[zero] fix gradient clipping in hybrid parallelism (#2521)

* [zero] fix gradient clipping in hybrid parallelism * [testing] change model name to avoid pytest warning * [hotfix] fix unit testing
2025-09-17 23:18:36 +00:00 · 2023-01-29 15:09:57 +08:00
parent fd8d19a6e7
commit 077a5cdde4
6 changed files with 45 additions and 26 deletions
--- a/colossalai/zero/sharded_optim/_utils.py
+++ b/colossalai/zero/sharded_optim/_utils.py
@@ -6,9 +6,7 @@ import torch.distributed as dist
 from torch._six import inf
 from torch._utils import _flatten_dense_tensors, _unflatten_dense_tensors

-from colossalai.context import ParallelMode
-from colossalai.core import global_context as gpc
-from colossalai.tensor import ProcessGroup
+from colossalai.tensor import ColoParameter
 from colossalai.utils import is_model_parallel_parameter


@@ -225,7 +223,10 @@ def compute_norm(gradients, params, dp_group, mp_group, norm_type=2):

        for g, p in zip(gradients, params):
            # Pipeline parallelism may replicate parameters.
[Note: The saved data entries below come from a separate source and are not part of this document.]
Relaxed structures from a DFT study of SiHN(C(CH3)(NCH3))(CH3) adsorbed on Ni/Si-terminated NiSi(111)

They can include metastable forms and reference structures, such as a clean host or a free molecule. Learned potentials proposed many of the starting structures, and made any amorphous part.

A slab (C4H10N2Ni42Si49), relaxed in rev-vdW-DF2 with the first 51 atoms held:
107
Lattice="12.2077 0 0 -3.6401 9.4845 0 0 0 27.5" pbc="T T F"
Si 10.925 0.632 6
Si 5.643 3.794 6
Si 0.36 6.955 6
Ni 10.224 2.833 6.214
Ni 4.942 5.995 6.214
Ni -0.341 9.156 6.214
Si 5.426 0.475 6.349
Si 0.144 3.637 6.349
Si 7.069 6.798 6.349
Si 1.746 1.488 6.425
Si 8.671 4.65 6.425
Si 3.389 7.811 6.425
Ni 3.874 2.291 6.56
Ni -1.409 5.453 6.56
Ni 5.516 8.614 6.56
Si 8.455 1.331 6.774
Si 3.172 4.492 6.774
Si -2.11 7.654 6.774
Ni 6.365 2.25 7.511
Ni 1.083 5.412 7.511
Ni 8.008 8.573 7.511
Ni -0.119 1.743 7.78
Ni 6.806 4.905 7.78
Ni 1.523 8.066 7.78
Si 9.998 2.662 8.517
Si 4.716 5.824 8.517
Si -0.567 8.985 8.517
Ni 2.372 1.702 8.731
Ni 9.297 4.863 8.731
Ni 4.015 8.025 8.731
Si 6.102 0.357 8.942
Si 4.499 2.505 8.866
Si 0.82 3.518 8.942
Si -0.783 5.667 8.866
Si 7.745 6.68 8.942
Si 6.142 8.828 8.866
Ni 8.229 1.16 9.077
Ni 2.947 4.321 9.077
Ni -2.336 7.483 9.077
Si 0.603 0.2 9.291
Si 7.528 3.361 9.291
Si 2.246 6.522 9.291
Ni 10.721 1.119 10.028
Ni 5.438 4.28 10.028
Ni 0.156 7.441 10.028
Ni 4.236 0.612 10.296
Ni -1.046 3.773 10.296
Ni 5.879 6.934 10.296
Si 2.147 1.531 11.033
Si 9.072 4.692 11.033
Si 3.789 7.854 11.033
Ni 6.727 0.554 11.215
Ni 1.446 3.711 11.228
Ni 8.353 6.907 11.334
Si 8.852 1.346 11.422
Si 3.59 4.502 11.433
Si -0.072 5.535 11.446
Si -1.694 7.671 11.384
Si 6.798 8.722 11.448
Si 5.164 2.365 11.477
Ni 0.384 0.009 11.566
Ni 7.298 3.19 11.612
Ni 2.047 6.323 11.579
Si 6.628 5.393 11.746
Si -0.327 2.222 11.795
Si 1.329 8.541 11.787
Ni 9.753 3.132 12.561
Ni 4.49 6.292 12.612
Ni -0.805 9.448 12.555
Ni -1.963 5.727 12.736
Ni 3.269 2.581 12.837
Ni 4.953 8.918 12.869
Si 6.518 0.236 13.58
Si 1.272 3.456 13.624
Ni 5.67 2.431 13.705
Ni 0.445 5.682 13.695
Ni 7.381 8.903 13.687
Si 8.71 7.116 13.846
Si 0.97 0.227 13.904
Ni 6.311 4.828 13.853
Si 2.58 6.384 13.943
Si 9.491 1.233 14.023
Ni -0.54 1.917 14.003
Si 7.803 3.047 13.98
Si -1.029 7.533 13.973
Ni 1.137 8.168 13.986
Si 4.126 4.336 14.062
Si -1.098 4.111 14.215
Si 6.01 7.129 14.196
Si 4.153 0.875 14.296
Si 8.138 5.275 15.157
H 4.297 8.668 15.587
H 9.445 4.719 15.752
N 5.708 7.197 16.051
C 4.705 8.184 16.481
N 7.232 5.534 16.749
C 6.257 6.422 17.001
H 3.868 7.707 17.013
H 5.155 8.968 17.112
H 8.158 3.736 17.291
C 7.58 4.536 17.773
H 6.682 4.079 18.21
C 5.749 6.561 18.411
H 4.75 6.105 18.505
H 8.207 4.965 18.57
H 5.647 7.619 18.681
H 6.413 6.088 19.137

A slab (C4H10N2Ni42Si49), relaxed in rev-vdW-DF2 with the first 51 atoms held:
107
Lattice="12.2077 0 0 -3.6401 9.4845 0 0 0 27.5" pbc="T T F"
Si 10.925 0.632 6
Si 5.643 3.794 6
Si 0.36 6.955 6
Ni 10.224 2.833 6.214
Ni 4.942 5.995 6.214
Ni -0.341 9.156 6.214
Si 5.426 0.475 6.349
Si 0.144 3.637 6.349
Si 7.069 6.798 6.349
Si 1.746 1.488 6.425
Si 8.671 4.65 6.425
Si 3.389 7.811 6.425
Ni 3.874 2.291 6.56
Ni -1.409 5.453 6.56
Ni 5.516 8.614 6.56
Si 8.455 1.331 6.774
Si 3.172 4.492 6.774
Si -2.11 7.654 6.774
Ni 6.365 2.25 7.511
Ni 1.083 5.412 7.511
Ni 8.008 8.573 7.511
Ni -0.119 1.743 7.78
Ni 6.806 4.905 7.78
Ni 1.523 8.066 7.78
Si 9.998 2.662 8.517
Si 4.716 5.824 8.517
Si -0.567 8.985 8.517
Ni 2.372 1.702 8.731
Ni 9.297 4.863 8.731
Ni 4.015 8.025 8.731
Si 6.102 0.357 8.942
Si 4.499 2.505 8.866
Si 0.82 3.518 8.942
Si -0.783 5.667 8.866
Si 7.745 6.68 8.942
Si 6.142 8.828 8.866
Ni 8.229 1.16 9.077
Ni 2.947 4.321 9.077
Ni -2.336 7.483 9.077
Si 0.603 0.2 9.291
Si 7.528 3.361 9.291
Si 2.246 6.522 9.291
Ni 10.721 1.119 10.028
Ni 5.438 4.28 10.028
Ni 0.156 7.441 10.028
Ni 4.236 0.612 10.296
Ni -1.046 3.773 10.296
Ni 5.879 6.934 10.296
Si 2.147 1.531 11.033
Si 9.072 4.692 11.033
Si 3.789 7.854 11.033
Ni 8.384 6.886 11.209
Ni 6.705 0.554 11.278
Ni 1.402 3.745 11.329
Si 8.859 1.305 11.435
Si 5.205 2.392 11.374
Si 3.538 4.533 11.374
Si -1.691 7.646 11.434
Si -0.077 5.554 11.504
Si 6.797 8.666 11.531
Ni 7.336 3.161 11.57
Ni 2.064 6.37 11.631
Ni -3.267 9.474 11.577
Si -0.319 2.196 11.77
Si 6.667 5.39 11.766
Si 1.287 8.54 11.795
Ni 9.789 3.107 12.53
Ni 4.544 6.223 12.531
Ni -0.83 9.455 12.566
Ni 3.321 2.611 12.663
Ni -1.94 5.74 12.883
Ni 4.87 8.848 12.952
Si 6.469 0.341 13.649
Ni 5.761 2.492 13.609
Si 8.216 6.579 13.603
Ni 7.336 8.797 13.748
Ni 0.562 5.576 13.802
Si 1.418 3.152 13.929
Si 7.891 3.166 13.95
Si 4.32 4.249 13.92
Ni 6.472 4.978 13.947
Si 3.094 7.323 13.882
Si 9.499 1.214 14.05
Ni -0.504 1.791 13.958
Si -1.077 7.532 14.045
Ni 1.028 8.34 13.995
Si -2.735 9.479 13.956
Si -0.994 3.997 14.157
Si 3.968 1.134 14.263
Si 5.883 7.157 14.407
Si 2.148 5.802 15.354
N 3.309 4.303 15.578
N 3.217 1.79 15.732
C 2.414 3.001 15.674
H 4.839 5.356 16.607
C 4.239 4.445 16.735
H 4.088 0.249 16.841
H 4.919 3.581 16.767
H 0.812 3.99 16.759
H 1.969 6.209 16.788
H 0.808 2.227 16.868
C 1.464 3.11 16.858
C 3.377 1.073 17
H 2.43 0.627 17.352
H 3.667 4.519 17.671
H 3.78 1.715 17.801
H 1.977 3.17 17.831

A slab (C4H10N2Ni42Si49), relaxed in rev-vdW-DF2 with the first 51 atoms held:
107
Lattice="12.2077 0 0 -3.6401 9.4845 0 0 0 27.5" pbc="T T F"
Si 10.925 0.632 6
Si 5.643 3.794 6
Si 0.36 6.955 6
Ni 10.224 2.833 6.214
Ni 4.942 5.995 6.214
Ni -0.341 9.156 6.214
Si 5.426 0.475 6.349
Si 0.144 3.637 6.349
Si 7.069 6.798 6.349
Si 1.746 1.488 6.425
Si 8.671 4.65 6.425
Si 3.389 7.811 6.425
Ni 3.874 2.291 6.56
Ni -1.409 5.453 6.56
Ni 5.516 8.614 6.56
Si 8.455 1.331 6.774
Si 3.172 4.492 6.774
Si -2.11 7.654 6.774
Ni 6.365 2.25 7.511
Ni 1.083 5.412 7.511
Ni 8.008 8.573 7.511
Ni -0.119 1.743 7.78
Ni 6.806 4.905 7.78
Ni 1.523 8.066 7.78
Si 9.998 2.662 8.517
Si 4.716 5.824 8.517
Si -0.567 8.985 8.517
Ni 2.372 1.702 8.731
Ni 9.297 4.863 8.731
Ni 4.015 8.025 8.731
Si 6.102 0.357 8.942
Si 4.499 2.505 8.866
Si 0.82 3.518 8.942
Si -0.783 5.667 8.866
Si 7.745 6.68 8.942
Si 6.142 8.828 8.866
Ni 8.229 1.16 9.077
Ni 2.947 4.321 9.077
Ni -2.336 7.483 9.077
Si 0.603 0.2 9.291
Si 7.528 3.361 9.291
Si 2.246 6.522 9.291
Ni 10.721 1.119 10.028
Ni 5.438 4.28 10.028
Ni 0.156 7.441 10.028
Ni 4.236 0.612 10.296
Ni -1.046 3.773 10.296
Ni 5.879 6.934 10.296
Si 2.147 1.531 11.033
Si 9.072 4.692 11.033
Si 3.789 7.854 11.033
Ni 6.725 0.553 11.221
Ni 1.446 3.711 11.225
Ni 8.353 6.907 11.334
Si 8.851 1.346 11.418
Si 3.589 4.498 11.431
Si -1.694 7.668 11.388
Si 6.799 8.721 11.447
Si 5.166 2.365 11.477
Si -0.076 5.534 11.45
Ni 0.384 0.009 11.567
Ni 7.3 3.19 11.613
Ni 2.045 6.322 11.577
Si 6.631 5.394 11.738
Si -0.323 2.223 11.792
Si 1.328 8.54 11.79
Ni 9.759 3.131 12.555
Ni 4.488 6.288 12.602
Ni -0.805 9.445 12.555
Ni 3.272 2.578 12.837
Ni -1.968 5.729 12.751
Ni 4.951 8.917 12.869
Si 6.524 0.226 13.596
Si 1.275 3.455 13.622
Ni 5.678 2.426 13.704
Ni 0.447 5.681 13.695
Ni 7.379 8.899 13.685
Ni 6.31 4.83 13.837
Si 0.968 0.209 13.908
Si 2.582 6.383 13.94
Si 8.688 7.098 13.861
Si 9.499 1.238 14.008
Ni -0.531 1.91 13.998
Si 7.811 3.054 13.982
Si -1.033 7.532 13.981
Ni 1.136 8.164 13.989
Si 4.127 4.334 14.06
Si -1.089 4.104 14.213
Si 5.991 7.136 14.191
Si 4.159 0.873 14.292
Si 8.11 5.266 15.192
H 9.398 4.752 15.837
H 4.763 9.037 15.788
N 5.641 7.156 16.034
H 3.671 7.854 16.523
C 4.717 8.204 16.499
N 7.084 5.427 16.733
C 6.029 6.233 16.932
H 8.311 3.892 17.454
H 5.014 8.584 17.486
H 6.575 3.587 17.689
C 7.356 4.365 17.713
C 5.252 6.08 18.213
H 4.273 6.56 18.15
H 5.093 5.016 18.427
H 7.442 4.767 18.733
H 5.798 6.511 19.068

A slab (C4H10N2Ni42Si49), relaxed in rev-vdW-DF2 with the first 51 atoms held:
107
Lattice="12.2077 0 0 -3.6401 9.4845 0 0 0 27.5" pbc="T T F"
Si 10.925 0.632 6
Si 5.643 3.794 6
Si 0.36 6.955 6
Ni 10.224 2.833 6.214
Ni 4.942 5.995 6.214
Ni -0.341 9.156 6.214
Si 5.426 0.475 6.349
Si 0.144 3.637 6.349
Si 7.069 6.798 6.349
Si 1.746 1.488 6.425
Si 8.671 4.65 6.425
Si 3.389 7.811 6.425
Ni 3.874 2.291 6.56
Ni -1.409 5.453 6.56
Ni 5.516 8.614 6.56
Si 8.455 1.331 6.774
Si 3.172 4.492 6.774
Si -2.11 7.654 6.774
Ni 6.365 2.25 7.511
Ni 1.083 5.412 7.511
Ni 8.008 8.573 7.511
Ni -0.119 1.743 7.78
Ni 6.806 4.905 7.78
Ni 1.523 8.066 7.78
Si 9.998 2.662 8.517
Si 4.716 5.824 8.517
Si -0.567 8.985 8.517
Ni 2.372 1.702 8.731
Ni 9.297 4.863 8.731
Ni 4.015 8.025 8.731
Si 6.102 0.357 8.942
Si 4.499 2.505 8.866
Si 0.82 3.518 8.942
Si -0.783 5.667 8.866
Si 7.745 6.68 8.942
Si 6.142 8.828 8.866
Ni 8.229 1.16 9.077
Ni 2.947 4.321 9.077
Ni -2.336 7.483 9.077
Si 0.603 0.2 9.291
Si 7.528 3.361 9.291
Si 2.246 6.522 9.291
Ni 10.721 1.119 10.028
Ni 5.438 4.28 10.028
Ni 0.156 7.441 10.028
Ni 4.236 0.612 10.296
Ni -1.046 3.773 10.296
Ni 5.879 6.934 10.296
Si 2.147 1.531 11.033
Si 9.072 4.692 11.033
Si 3.789 7.854 11.033
Ni 6.726 0.554 11.215
Ni 1.446 3.711 11.227
Ni 8.353 6.907 11.335
Si 8.852 1.346 11.421
Si 3.59 4.502 11.433
Si -0.073 5.535 11.447
Si -1.694 7.67 11.385
Si 6.798 8.722 11.448
Si 5.165 2.365 11.477
Ni 0.384 0.009 11.566
Ni 7.298 3.19 11.611
Ni 2.047 6.323 11.579
Si 6.628 5.393 11.745
Si -0.326 2.222 11.794
Si 1.329 8.541 11.787
Ni 9.755 3.131 12.56
Ni 4.49 6.291 12.611
Ni -0.805 9.448 12.555
Ni -1.964 5.728 12.739
Ni 3.269 2.581 12.837
Ni 4.953 8.918 12.869
Si 6.517 0.235 13.581
Si 1.272 3.456 13.624
Ni 5.671 2.431 13.705
Ni 0.446 5.683 13.695
Ni 7.38 8.903 13.687
Si 8.706 7.113 13.85
Si 0.969 0.224 13.905
Ni 6.31 4.828 13.851
Si 2.58 6.385 13.944
Si 9.492 1.234 14.022
Ni -0.538 1.916 14.002
Si 7.804 3.048 13.979
Si -1.03 7.533 13.975
Ni 1.137 8.167 13.986
Si 4.126 4.337 14.062
Si -1.096 4.109 14.215
Si 6.008 7.13 14.195
Si 4.153 0.875 14.296
Si 8.135 5.272 15.162
H 4.337 8.71 15.596
H 9.437 4.721 15.768
N 5.701 7.192 16.049
C 4.711 8.191 16.484
N 7.203 5.509 16.743
C 6.225 6.394 16.994
H 3.85 7.72 16.982
H 5.165 8.943 17.15
H 8.117 3.697 17.263
C 7.521 4.481 17.748
H 6.61 4.009 18.141
H 4.667 6.075 18.442
C 5.683 6.502 18.394
H 8.12 4.888 18.578
H 5.604 7.553 18.697
H 6.31 5.984 19.122

A slab (C4H10N2Ni42Si49), relaxed in rev-vdW-DF2 with the first 51 atoms held:
107
Lattice="12.2077 0 0 -3.6401 9.4845 0 0 0 27.5" pbc="T T F"
Si 10.925 0.632 6
Si 5.643 3.794 6
Si 0.36 6.955 6
Ni 10.224 2.833 6.214
Ni 4.942 5.995 6.214
Ni -0.341 9.156 6.214
Si 5.426 0.475 6.349
Si 0.144 3.637 6.349
Si 7.069 6.798 6.349
Si 1.746 1.488 6.425
Si 8.671 4.65 6.425
Si 3.389 7.811 6.425
Ni 3.874 2.291 6.56
Ni -1.409 5.453 6.56
Ni 5.516 8.614 6.56
Si 8.455 1.331 6.774
Si 3.172 4.492 6.774
Si -2.11 7.654 6.774
Ni 6.365 2.25 7.511
Ni 1.083 5.412 7.511
Ni 8.008 8.573 7.511
Ni -0.119 1.743 7.78
Ni 6.806 4.905 7.78
Ni 1.523 8.066 7.78
Si 9.998 2.662 8.517
Si 4.716 5.824 8.517
Si -0.567 8.985 8.517
Ni 2.372 1.702 8.731
Ni 9.297 4.863 8.731
Ni 4.015 8.025 8.731
Si 6.102 0.357 8.942
Si 4.499 2.505 8.866
Si 0.82 3.518 8.942
Si -0.783 5.667 8.866
Si 7.745 6.68 8.942
Si 6.142 8.828 8.866
Ni 8.229 1.16 9.077
Ni 2.947 4.321 9.077
Ni -2.336 7.483 9.077
Si 0.603 0.2 9.291
Si 7.528 3.361 9.291
Si 2.246 6.522 9.291
Ni 10.721 1.119 10.028
Ni 5.438 4.28 10.028
Ni 0.156 7.441 10.028
Ni 4.236 0.612 10.296
Ni -1.046 3.773 10.296
Ni 5.879 6.934 10.296
Si 2.147 1.531 11.033
Si 9.072 4.692 11.033
Si 3.789 7.854 11.033
Ni 6.727 0.552 11.218
Ni 1.445 3.71 11.228
Ni 8.355 6.896 11.241
Si 8.862 1.33 11.434
Si 3.591 4.525 11.442
Si -1.7 7.667 11.435
Ni 0.392 0.004 11.548
Si 5.156 2.364 11.5
Si -0.093 5.531 11.468
Si 6.819 8.708 11.479
Ni 7.299 3.163 11.578
Ni 2.038 6.33 11.588
Si 6.573 5.364 11.73
Si -0.347 2.228 11.799
Si 1.341 8.55 11.803
Ni 9.747 3.144 12.548
Ni -0.784 9.444 12.582
Ni 4.487 6.325 12.658
Ni -1.98 5.763 12.801
Ni 3.257 2.61 12.879
Ni 4.985 8.931 12.924
Si 8.179 6.408 13.527
Si 6.548 0.269 13.612
Si 1.243 3.53 13.615
Si 1.041 0.631 13.703
Ni 5.7 2.511 13.727
Ni 0.41 5.733 13.725
Ni 7.592 8.836 13.733
Ni 6.403 4.977 13.905
Ni -0.616 2.025 14.025
Si 7.831 3.172 13.955
Si 4.189 4.391 14.035
Si 2.54 6.408 13.955
Ni 1.109 8.207 14.008
Si 9.471 1.25 14.054
Si -1.104 7.539 14.119
Si 5.987 7.293 14.245
Si 4.201 0.913 14.315
Si -1.157 4.183 14.269
Si -3.126 8.189 15.348
N 5.991 7.226 16.094
H 4.083 8.081 16.056
N 8.296 6.822 16.419
H -2.765 9.045 16.541
H -1.948 6.121 16.611
C 4.67 7.424 16.714
H 4.115 6.478 16.828
C 7.018 6.747 16.828
H 9.033 4.988 17.21
C 9.308 6.052 17.155
H 4.763 7.924 17.688
H 6.903 4.933 17.925
C 6.726 6.008 18.104
H 9.468 6.444 18.173
H 5.689 6.121 18.424
H 7.391 6.32 18.919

Avoid multi-counting.
-            if is_model_parallel_parameter(p) or mp_rank == 0:
+            tp_param_flag = False
+            if is_model_parallel_parameter(p) or (isinstance(p, ColoParameter) and not p.is_replicate()):
+                tp_param_flag = True
+            if tp_param_flag or mp_rank == 0:
                param_norm = g.data.double().norm(2)
                total_norm += param_norm.item()**2

@@ -234,7 +235,7 @@ def compute_norm(gradients, params, dp_group, mp_group, norm_type=2):
        torch.distributed.all_reduce(total_norm_cuda, op=torch.distributed.ReduceOp.SUM, group=dp_group)

        if mp_group is not None:
-            dist.all_reduce(tensor=total_norm_cuda, op=torch.distributed.ReduceOp.SUM)
+            dist.all_reduce(tensor=total_norm_cuda, op=torch.distributed.ReduceOp.SUM, group=mp_group)

        total_norm = total_norm_cuda[0].item()**(1. / norm_type)